> **What this task involves**:
Read the pull request text on Sentence Transformers integration and decide whether each statement below agrees with it. For each one, reply yes or no and quote the deciding words of the text exactly.
1. The integration targets version 5.3 of Sentence Transformers.
2. The embeddings produced have 2048 dimensions.
3. Text passed to model.encode() must first be formatted by hand.

Integrate with Sentence Transformers v5.4

#1
by tomaarsen HF Staff - opened

Hello!

Preface

Congratulations on your #1 on MAEB!
For context, Sentence Transformers recently added multimodality support (https://huggingface.co/blog/multimodal-sentence-transformers), and I'd love to incorporate your models into the suite of supported models.

Pull Request overview

  • Integrate this model as a Sentence Transformers SentenceTransformer (targeting v5.4)

Details

This PR adds the configuration files needed to load this model directly as a SentenceTransformer via Sentence Transformers. The model uses a feature-extraction Transformer with ["hidden_states", -1] output extraction (since Qwen2_5OmniThinkerForConditionalGeneration returns hidden_states rather than last_hidden_state), followed by last-token pooling and L2 normalization to produce 2048-dimensional embeddings.

The paper's instruction suffix ("Summarize the above <modality> in one word:") is baked into a dedicated Sentence Transformers chat template (additional_chat_templates/sentence_transformers.jinja), so model.encode() takes plain text or multimodal dicts without any manual formatting.

> **Data shown**:
Approximate values from a learned model for possibly hypothetical materials (not simulated directly)

Sr5Te2Se2O (P1) | ML-r2SCAN+rVV10 and r2SCAN | maximum thickness-shear electromechanical coupling coefficient k² 2.6 %
monoclinic Ag1 In1 Se1 Te1 (#9) | ML-r2SCAN+rVV10 and r2SCAN | maximum thickness-shear electromechanical coupling coefficient k² 1.7 %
Predictions of a model fitted to DFT for possibly hypothetical materials (not calculations)

Compound & Space group & Theory & Imaginary dielectric function ε$_{2}$ (interband only) at 0.75 eV \\
\hline
hexagonal Rh$_{6}$Co$_{3}$Ta$_{15}$Sr$_{7}$Ba$_{2}$ & #174 & ML-r2SCAN & 35 \\
tetragonal ZnZrPt$_{2}$ & #123 & ML-r2SCAN & 36 \\
LaSc6Ge4 & P-6m2 & ML-r2SCAN & 24 \\
hexagonal PdLaGe & #187 & ML-r2SCAN & 30 \\
monoclinic BiY$_{6}$As$_{3}$Ge$_{2}$ & #12 & ML-r2SCAN & 11 \\
tetragonal Co$_{4}$BaSb$_{6}$ & #121 & ML-r2SCAN & 16 \\
rhombohedral Ti$_{2}$CO & #166 & ML-r2SCAN & 35 \\
CuTeS4 & P2/c & ML-r²SCAN+rVV10 & 13 \\
rhombohedral Ti$_{4}$C$_{3}$ & #160 & ML-r2SCAN & 39 \\
tetragonal InAl$_{5}$O & #123 & ML-r2SCAN & 72 \\
hexagonal SrLuInPPd$_{2}$ & #189 & ML-r2SCAN & 22 \\
orthorhombic Rh$_{2}$Er$_{3}$Ge$_{3}$ & #63 & ML-r2SCAN & 33 \\
rhombohedral Au$_{3}$PtGa$_{2}$BeTi$_{3}$Sc$_{2}$ & #166 & ML-r2SCAN & 40 \\
La5In5Ir2 & C2/m & ML-r2SCAN & 46 \\
hexagonal RhCrCa$_{10}$Sr$_{6}$N & #187 & ML-r2SCAN & 37 \\
Sr4Sc12TeCO4 & C2/m & ML-r2SCAN & 30 \\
# Estimates from a network trained on simulations for real and hypothetical materials

At the ML-r2SCAN level, a (20-1) slab of RhTi4Hf (space group C2/m) shows a WF of 3.6 eV.
At the ML-r2SCAN level, a neutral Rh-site vacancy in Pt2RhRuLa6 (space group R3) (rhodium chemical potential at its upper limit) shows a ΔE_f of 2.0 eV.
Values estimated by a neural network (not calculations).

Q: What does ML-r²SCAN+U give for Na2Ni(PO4)F [P21/c]?
A: The hole effective mass is 7.5 m_e.

Task: estimate the ML-DFT (r2SCAN) result for Cs3 F4 Li1 [C2/m, no. 12].
Answer: hole effective mass 6.1 m_e

Task: estimate the ML-DFT (r2SCAN) result for CuCo2(PO4)2 [P-1].
Answer: hole effective mass 7.5 m_e

Q: What does ML-r²SCAN+U give for As3 Ga1 O12 Sc2 [P3121, no. 152]?
A: The hole effective mass is 8.2 m_e.

Q: What does ML-r²SCAN+rVV10 give for B2 Br4 Cl6 N2 P2 [Cmce, no. 64]?
A: The hole effective mass is 7.2 m_e.

Q: What does ML-r²SCAN+rVV10 give for K2TeI2Cl4 [I4/m]?
A: The hole effective mass is 1.36 m_e.

Q: What does ML-DFT (r2SCAN) give for Ba1 Ca3 H2 N2 [Cm, no. 8]?
A: The hole effective mass is 7.1 m_e.

Task: estimate the ML-r²SCAN+U result for O8 P2 Pu1 Te1 [P21/m, no. 11].
Answer: hole effective mass 7.1 m_e

Task: estimate the ML-r²SCAN+rVV10, without spin-orbit coupling, averaged at 300 K, over all directions result for Al1 Cu1 S4 Zn2 [I-4, no. 82].
Answer: ⟨mh*⟩ 1.51 m_e

Task: estimate the ML-DFT (r2SCAN) result for KThP3O10 [P212121].
Answer: hole effective mass 12.6 m_e

Q: What does ML-DFT (r2SCAN) give for Cd1 O4 U1 [P21/c, no. 14]?
A: The hole effective mass is 2.30 m_e.

Q: What does ML-DFT (r2SCAN) give for Al1 As2 Li1 Si1 [R3m, no. 160]?
A: The hole effective mass is 0.44 m_e.

Q: What does ML-r²SCAN+rVV10 give for H6 N4 O2 Si6 [P-1, no. 2]?
A: The hole effective mass is 2.31 m_e.

Task: estimate the ML-DFT (r2SCAN) result for Cr2 F12 Mg3 [P-421m, no. 113].
Answer: hole effective mass 30.1 m_e

Q: What does ML-HSE06 with spin-orbit coupling where it matters, averaged at 300 K, over all directions give for RaMg2Sb2 [P-3m1]?
A: The direction-averaged hole mass from HSE06 is 0.44 m_e.

Task: estimate the ML-DFT (r2SCAN) result for Na1 O3 Re1 S1 [P21/c, no. 14].
Answer: hole effective mass 6.6 m_e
# ML estimates for possibly hypothetical materials (not simulated directly)

We ran ML-DFT (r2SCAN) on LiMgPd4 in F-43m and found that its shear modulus is 39.7 GPa. We ran ML-r2SCAN+rVV10 on Bi2TmGdTe6 in P42/mcm, no. 132 and found that its shear modulus is 20.5 GPa. When Ni8Cu3Ga4Ge4 in Amm2 is calculated with ML-DFT (r2SCAN), the shear modulus is 66 GPa. We ran ML-DFT (r2SCAN) on Sr3In3Pd in P-62m and found that its shear modulus is 18.2 GPa. We ran ML-DFT (PBEsol) on Ru3Pd5Co3Ti4La in Pc, no. 7 and found that its shear modulus is 67 GPa. We ran ML-DFT (r2SCAN) on PuNiMgO6 in C2/c, no. 15 and found that its shear modulus is 60 GPa. We ran ML-DFT (r2SCAN) on Mg3MnNi2Sn in P3 and found that its shear modulus is 43.3 GPa. When Au5Ag4Al2Ca10Sr2 in P2/m, no. 10 is calculated with ML-DFT (r2SCAN), the shear modulus is 15.7 GPa.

Learned estimates of DFT results for materials that may not exist (not simulated directly)

Crystal	Symmetry	Method	Result
tetragonal AgIn3Sb2Se2	P-4m2, #115	ML-r²SCAN+rVV10, quasi-harmonic to first order	mean linear thermal expansion at 300 K by r2SCAN 4.5 10⁻⁶/K
monoclinic ZnCdCu2Ge2S7	C2/c, #15	ML-r²SCAN, quasi-harmonic to first order	mean linear thermal expansion at 300 K by r2SCAN 9.6 10⁻⁶/K
triclinic Ca3Fe3N5	P-1, #2	ML-r2SCAN	mean linear thermal expansion at 300 K 8.9 ppm/K
trigonal Na3MgP	P-3m1, #164	ML-r²SCAN, quasi-harmonic to first order	mean linear thermal expansion at 300 K by r2SCAN 33.4 10⁻⁶/K
rhombohedral ScInTe3	R3m, #160	ML-r²SCAN+rVV10, quasi-harmonic to first order	mean linear thermal expansion at 300 K by r2SCAN 9.8 10⁻⁶/K
triclinic Ag3AuLa2(SO4)6	P-1, #2	ML-r²SCAN, quasi-harmonic to first order	mean linear thermal expansion at 300 K by r2SCAN 14.1 10⁻⁶/K
monoclinic Mn2Al7Si2	P2, #3	ML-r2SCAN	mean linear thermal expansion at 300 K 13.3 ppm/K
monoclinic Ca4Cu2Ag5	P2/m, #10	ML-r2SCAN	mean linear thermal expansion at 300 K 18.6 ppm/K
## KNaGeBi4O9 (Pna21)
ML-B3LYP results
estimated band gap: 3.94 eV

## La0.45Ti0.2Hf0.18Zr0.17O1.78 glass
ML-r²SCAN results
remark: a learned potential made the glass
total dielectric constant (electronic + ionic): 23.6

## Nb3Te4(10-10) [P63/m] grown on Ta6S(10-1) [C2/c]
ML-r2SCAN+rVV10 results
remark: this method failed a lab check
work per unit area to separate the interface into two free surfaces: 2.13 J m⁻²

## BaCu2SnSe4 (Ama2)
ML-HSE06 results
estimated band gap: 1.55 eV

## ordered Ca3Mg0.5Zn0.5 (I4/mmm)
ML-r²SCAN results
bulk resistivity at room temperature: 17.5 μΩ-cm

## BaMgGeS4 (P213)
ML-r2SCAN+rVV10 results
hole effective mass: 2.63 m_0

## ordered Ge0.125Si0.875 (R3m), Sb substituting for Ge, growth conditions giving the lowest defect formation energy
ML-r2SCAN with HSE06 band edges results
remark: further charges may be stable
ΔHf (EF = E_VBM + Eg/2): 0.79 eV

## GaAs0.75Sb0.25/In0.125Al0.875P on In0.5625Al0.4375P(001)
ML-HSE06 with spin–orbit coupling results
remark: this method failed a lab check
Ec(In0.125Al0.875P) - Ec(GaAs0.75Sb0.25): -0.18 eV

## CaCu2In2 (C2/m), (3 1 -1) facet
ML-RPBE results
hydrogen adsorption energy calculated with the RPBE functional: -0.11 eV

## Ti6Nb9Se20 (I4/mmm)
ML-r²SCAN results
estimated band gap: 0.00 eV

## YCo2GeB (I4mm), (0 0 1) facet
ML-r²SCAN results
*CO adsorption energy ΔE from r2SCAN: -1.85 eV

## amorphous Be2La2O5 on InAs
ML-r2SCAN with hybrid band edges results
remark: a learned potential made the glass; this method failed a lab check
CBO (barrier for electrons): 3.64 eV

# Machine-learning estimates for real and hypothetical materials (not first-principles results)

| crystal | space group | method | longitudinal sound speed [km/s] |
|---|---|---|---|
| Ca$_2$O$_8$Sn$_3$ | C2/m | ML-r2SCAN meta-GGA | 6.0 |
| Y2CoFe3Ge4 | P-4m2 | ML-r2SCAN meta-GGA | 5.2 |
Machine-learning estimates for possibly hypothetical materials (not calculations)

Cs<sub>2</sub>BaW<sub>2</sub>O<sub>8</sub> (space group No. 15); ML-r2SCAN+rVV10; bulk modulus 34.9 GPa
Co<sub>2</sub>PdF<sub>6</sub> (space group No. 162), at T = 300 K; ML-r2SCAN+U; isotopically pure lattice thermal conductivity 8.2 W/(m K)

Approximate values from a learned model for materials that may not exist

orthorhombic Ca-Pd-Ga compound CaPdGa2 [Cmcm] by ML-r²SCAN+rVV10 => elastic constant (C12) 46 GPa
monoclinic Ba-Ag-Al compound Ba3Ag4Al2 [C2/m] by ML-r²SCAN => states at the Fermi level 0.589 per eV per atom
monoclinic Y4BeBr5 (yttrium beryllium bromide) [C2/m] by ML-r²SCAN+rVV10 => lowest plasma frequency 0.84 eV
monoclinic LaSn2NbN4 (lanthanum tin niobium nitride) [P21/m] by ML-r²SCAN => cohesive energy 5.30 eV/atom
tetragonal Co-Al compound Co5Al3 [P4/mmm] by ML-r²SCAN => absorption of a small sphere in water (700 to 1350 nm) 6.73 μm²/μm³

> **Result**:
1. No: "targeting v5.4"
2. Yes: "to produce 2048-dimensional embeddings"
3. No: "model.encode() takes plain text or multimodal dicts without any manual formatting"